Thursday, 17 April 2025

On The 'Evil God Challenge'

 

A philosophy student was discussing philosopher Stephen Law’s ‘Evil God Challenge’, and I chipped in on his thread with this comment, which I made before on my own page:

“Stephen Law's ‘Evil God Challenge’ seems popular and well regarded in many atheistic circles – but while it’s a neat tool for exploring a contentious matter, I don’t think it’s a convincing philosophical device in the end. I think an evil God would not have the genius to create the kind of love, grace, kindness, forgiveness or laughter we see in the world. But a good God might quite conceivably create a world in which the absence of the best qualities produce hate, bitterness, unkindness, resentment and despair.”

The philosophy student asked a good question in response:

“But if omniscience is built into the hypothesis, why wouldn’t evil god have the know-how to create those things?”

Here was my reply, which I think touches something deep, and may be of wider interest, hence the re-posting here:

“I think this is a qualitative matter. Omniscience might grant the know-how of a good God or an evil God to create love or beauty, but we are really considering motivational plausibility here, not technical capability. Omniscience grants the possession of knowledge - not its application in any particular moral direction. Qualitatively, in the creation framework, it’s more plausible to believe bad things in creation can serve ultimately good ends than gratuitous joy, deep and selfless love, or acts of redemptive grace can go on to serve a darker end. That is, qualitatively, the good God and the evil God hypotheses do not seem equiprobable, even if we could grant that omniscience contains the knowledge for both.

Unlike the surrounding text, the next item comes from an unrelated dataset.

Computed values

KGa₂Ge (P4/nmm) by r²SCAN+rVV10 → total magnetic moment per atom 0.00 Bohr magnetons per atom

There is also probably something even more profound in the notion of creational capacity, regarding know-how, which may be hard to get our heads around – but would be something like this. Even with omniscience, evil God might not have the know-how to create such profound beauty and goodness, because it takes a certain qualitative depth of goodness to be able to create goodness in creation. You might call it an ontological asymmetry between good and evil, one that transcends mere power or information – a kind of metaphysical limitation. Suppose we have two musical geniuses, a good one and a bad one – and they both know everything about the theory of music. The good genius can certainly create dissonance, tension, even moments of ugliness - but only because they understand harmony, tonality, and structure. They have the inner ear for beauty, and they can subvert it meaningfully. The bad one knows the theory, and can create dissonance, tension, even moments of ugliness, but if they have a deaf spot that prevents them from hearing beauty or harmony, they could not generate it on a piano. Technically, perhaps the bad genius could reproduce the notes, but I don’t think we would say they created beauty in the way that the good genius did. The art would ring hollow, because the very source from which it springs - an attunement to beauty - is absent.”